The night before, prepare the dough: Place 3/4 cup lukewarm water in the bowl of an electric mixer fitted with a dough hook. Sprinkle in the yeast, stir and let sit for 5 minutes. Add the flour and 1 teaspoon of salt and mix on low for 1 minute. Increase the speed to medium and mix for 2 minutes, then increase the speed to high and mix until a smooth dough forms, about 2 minutes more. Turn the dough onto a lightly floured surface, divide into two equal pieces and form each half into a tight ball. Place on a large floured sheet pan, place the pan in a plastic garbage bag, tie the bag loosely and refrigerate overnight.

One to two hours* before baking, place the dough in a warm spot. Adjust the oven rack to the lowest position and set a pizza stone on it. Preheat the oven to 500 degrees 30 minutes before you are ready to bake the pizza.

Prepare the dough and toppings: Fry the bacon in a large sauté pan over medium-high heat until crisp.
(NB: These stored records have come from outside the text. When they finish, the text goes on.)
Simulation summary

PBEsol+D3(BJ) run on Al3B5N8 (Cm, no. 8), -1% uniaxial strain along [100] finished: calculated band gap Eg = 3.10 eV
DFT (PBE) run on Cr2SiO4 (chromous orthosilicate) (Fddd, no. 70), +3% uniaxial strain along [001] finished: calculated band gap Eg = 1.57 eV
r2SCAN meta-GGA run on In8N7P (Cm, no. 8) finished: calculated band gap Eg = 0.00 eV
r2SCAN meta-GGA run on AlAs2Ga2P (Imm2, no. 44), +2.4% uniaxial strain along [001], other dimensions held finished: calculated band gap Eg = 1.38 eV
PW91 run on Mn3InC (Pm-3m), no spin finished: calculated band gap Eg = 0.00 eV
HSE06@PBE run on B2CaLi4O6 (Pnnm, no. 58), -1.5% biaxial strain in the (100) plane finished: calculated band gap Eg = 6.57 eV
DFT (PBEsol) run on HgZnTe2 (R3m), +2.4% biaxial strain in the (11-20) plane finished: calculated band gap Eg = 0.00 eV
GW (G₀W₀@PBE) run on MgO2Zn (P3m1, no. 156) finished: calculated band gap Eg = 3.71 eV; vs measured: Mg0.5Zn0.5O (alloy): band gap = 4.5 eV (film, metastable solid solution)
HSEsol run on CdMg3O4 (Pm-3m, no. 221) finished: calculated band gap Eg = 2.51 eV
HSE06@PBE run on CsI (Fm-3m) finished: calculated band gap Eg = 4.94 eV; vs measured: CsI (phase not stated): band gap = 6.2 eV (Tl-activated, approximate)
PBE0 run on rutile (titanium(IV) oxide), +0.5% biaxial strain in the (001) plane finished: calculated band gap Eg = 4.08 eV; vs measured: unstrained TiO2 (rutile, P42/mnm): band gap = 3.0 eV (bulk)
DFT (PBEsol) run on Ge4Si3Sn (Amm2, no. 38), -3% biaxial strain in the (010) plane, other dimensions held finished: calculated band gap Eg = 0.00 eV
PBE0@PBE run on Hg2Te3Zn (C2, no. 5), +2% biaxial strain in the (100) plane finished: calculated band gap Eg = 1.46 eV
TPSS run on BaPbHf2O6 (P4/mmm) finished: calculated band gap Eg = 3.51 eV
PBEsol+D3(BJ) run on GaIn2SeTe2 (Immm, no. 71) finished: calculated band gap Eg = 0.00 eV
rSCAN run on cubic SrTiO3 (Pm-3m) finished: calculated band gap Eg = 2.24 eV; vs measured: band gap = 3.2 eV (298 K)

First-principles data

HfVCN [R3m]; PET-OMat-S (machine-learned potential) (remark: without LO-TO splitting); top zone-centre optical mode 659 1/cm
Li2TaNbO6 [Pmm2]; DFT-PBEsol; total (electronic + ionic) dielectric constant 36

At the evGW0 from r2SCAN level, high-temperature Ge₃Ru₂ shows a minimum vertical QP gap in eigenvalue-only self-consistent GW with fixed W (evGW0) of 0.90 eV. When Ge3Ru2 (P-4c2) is measured, the band gap is 0.34 eV (tetragonal (high-temperature), high-temperature phase, from resistivity, resistivity vs temperature).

Simulation summary

[PET-MAD-S 1.6 (machine-learned potential)] PtSeTe (P3m1, no. 156), (112̄0) facet, 7.9 Å thick: E_surf = 0.97 J/m2
[BEEF-vdW] Mg2Eu, (10-10) film, about 11 Å thick, with Sr for the outermost Eu: net magnetic moment μ = 1.26 μ_B/atom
Computed values

Q: What does HSE06 give for ordered La₃MnIn₀.₅Ga₀.₅S₇ [P3] (alternating spin-up and spin-down (0001) planes)?
A: The magnetic moment is 0.00 μB per atom.

Q: What does PBEsol give for Cs₃RhClF₅ [Cm]?
A: The formation energy is -2.21 eV per atom.

Task: estimate the SCAN+rVV10 result for C₁₂H₉NOS₂ [P2₁/c] (P = 1 GPa).
Answer: calculated smallest direct gap 2.711 eV

Task: estimate the PBE0-1/3 result for Ga7AlAs2Sb6 [Pm].
Answer: calculated smallest direct gap 1.441 eV

Q: What does PET-OMAD-S+D3(BJ) (machine-learned potential) give for CaZnSiGeN₄ [I-4] ((001) in-plane biaxial strain of +2%)?
A: The energy relative to the unstrained cell is 2.972 meV/atom and the mean in-plane stress, positive in tension is 2.233 GPa.

Task: estimate the WC result for ordered CoRuGe₀.₅Si₀.₅ [P4mm] (remark: doubtful: it includes the strain energy of another functional's geometry).
Answer: formation energy 0.02 eV per atom

Q: What does PBEsol give for LiBGeO₄ [I-4]?
A: The static dielectric constant is 6.6.
Experiment gives it a static permittivity of 6.28 (polycrystal, 97% dense, Hakki-Coleman microwave resonator).

Task: estimate the HSE06+D3 result for tungsten sulfoselenide (WSeS) [C2/m].
Answer: volume 19.1 Å³ per atom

First-principles data

We ran r²SCAN on Eu2Cu5Al5 [Pmmm] and found that its net spin moment is 0.00 μB per atom.

We ran r²SCAN on K2NaPu3O12 [R-3m, no. 166] and found that its net spin moment is 0.06 μB per atom.

We ran r²SCAN on Ni2Pt [Cmcm] and found that its net spin moment is 0.66 μB per atom.

We ran r²SCAN on Zr2Ni17 [R-3m] and found that its net spin moment is 0.38 μB per atom.

We ran r²SCAN on Ni2ZrGe [P63/mmc] and found that its net spin moment is 0.07 μB per atom.

When CdCoPuO6 [P-31c, no. 163] is calculated with r2SCAN+U, the net spin moment is 0.00 μB per atom.

We ran r2SCAN+U on Na3CoO3 [P-1, no. 2] and found that its net spin moment is 0.00 μB per atom.

When BiMn2Se4 [Cmcm, no. 63] is calculated with r²SCAN, the net spin moment is 1.29 μB per atom.

When Cr4RuPt [F-43m] is calculated with r²SCAN, the net spin moment is 0.00 μB per atom.

When LaIrO5 [P-1, no. 2] is calculated with r²SCAN, the net spin moment is 0.00 μB per atom.

When LaY3Mg4 [P4/mmm, no. 123] is calculated with r²SCAN, the net spin moment is 0.02 μB per atom.

We ran r2SCAN+U on V6F13 [P-1, no. 2] and found that its net spin moment is 0.26 μB per atom.

When Co2Ni5Rh4 [C2/m, no. 12] is calculated with r²SCAN, the net spin moment is 1.06 μB per atom.

When ZrFeCoGe2 [I-4m2, no. 119] is calculated with r²SCAN, the net spin moment is 0.00 μB per atom.

When CrAlGe [P3_212, no. 153] is calculated with r²SCAN, the net spin moment is 0.00 μB per atom. Experimentally, CrAlGe (TiSi2 type, orthorhombic, Fddd) has a saturation moment per atom of 0.138 μB (5 K, Arrott plot).

We ran r²SCAN on Zr3Co2Au [P4/mmm, no. 123] and found that its net spin moment is 0.00 μB per atom.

Cool on a paper-towel-lined plate; roughly chop.

Dip your hands and a ball of dough into the flour. On a lightly floured countertop, pat the dough into a disc with your fingertips, then drape the dough over your fists and carefully stretch it from beneath to form a 12-inch circle.

Generously dust the surface of a pizza peel or large inverted sheet pan with flour and place the stretched dough on it. Sprinkle the dough with half of the Parmesan, mozzarella and bacon. Crack 3 eggs over the top and season with salt and pepper.

Bake the pizza: Shake the pizza peel slightly to make sure the dough is not sticking. Carefully lift any sections that are sticking and sprinkle a bit more flour underneath, then slide the pizza directly onto the baking stone in one quick forward-and-back motion. Bake for 8 to 10 minutes, rotating after 5 minutes. When the crust is golden, the cheese is melted and the egg yolks are cooked, use the peel to transfer the pizza to a cutting board. Sprinkle half of the parsley, chives, scallions and shallot on top. Let cool for 2 minutes, slice and serve immediately. Prepare the second pizza in the same way.

* The original recipe suggests that you take the dough out one hour before baking but I took mine out two hours earlier, because I always find it takes a looong time to get dough back to proofing at room temperature. In this time, you can lazily prepare the toppings and get your oven nice and hot.